Consider the situation shown in the following figure. Both the pulleys and the string are light and all the surfaces are frictionless. (a) Find the acceleration of the mass M; (b) find the tension in the string; (c) calculate the force exerted by the clamp on the pulley A in the figure.

#### Solution

Let the acceleration of mass M be a.

So, the acceleration of mass 2M will be \[\frac{a}{2}\]

(a) 2M(a/2) − 2T = 0

⇒ Ma = 2T

T + Ma − Mg = 0

\[\Rightarrow \frac{Ma}{2} + Ma = Mg \]

\[ \Rightarrow 3Ma = 2Mg\]

\[ \Rightarrow a = \frac{2g}{3}\]

(b) Tension,

\[T = \frac{Ma}{2} = \frac{M}{2} \times \frac{2g}{3} = \frac{Mg}{3}\]

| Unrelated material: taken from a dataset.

Estimates from a network trained on simulations for possibly hypothetical materials:

ML-r2SCAN+U gives the (111) surface of NiNb2O6 (P42/mnm) a surface energy σ of 1.2 J m⁻².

(c) Let T' = resultant of tensions

\[\therefore T' = \sqrt{T^2 + T^2} = \sqrt{2}T\]

\[ \therefore T' = \sqrt{2}T = \frac{\sqrt{2}Mg}{3}\]

\[\text{Again, }\tan\theta = \frac{T}{T} = 1\]

\[ \Rightarrow \theta = 45^\circ\]

So, the force exerted by the clamp on the pulley is `(sqrt2"Mg")/3` at an angle of 45° with the horizontal.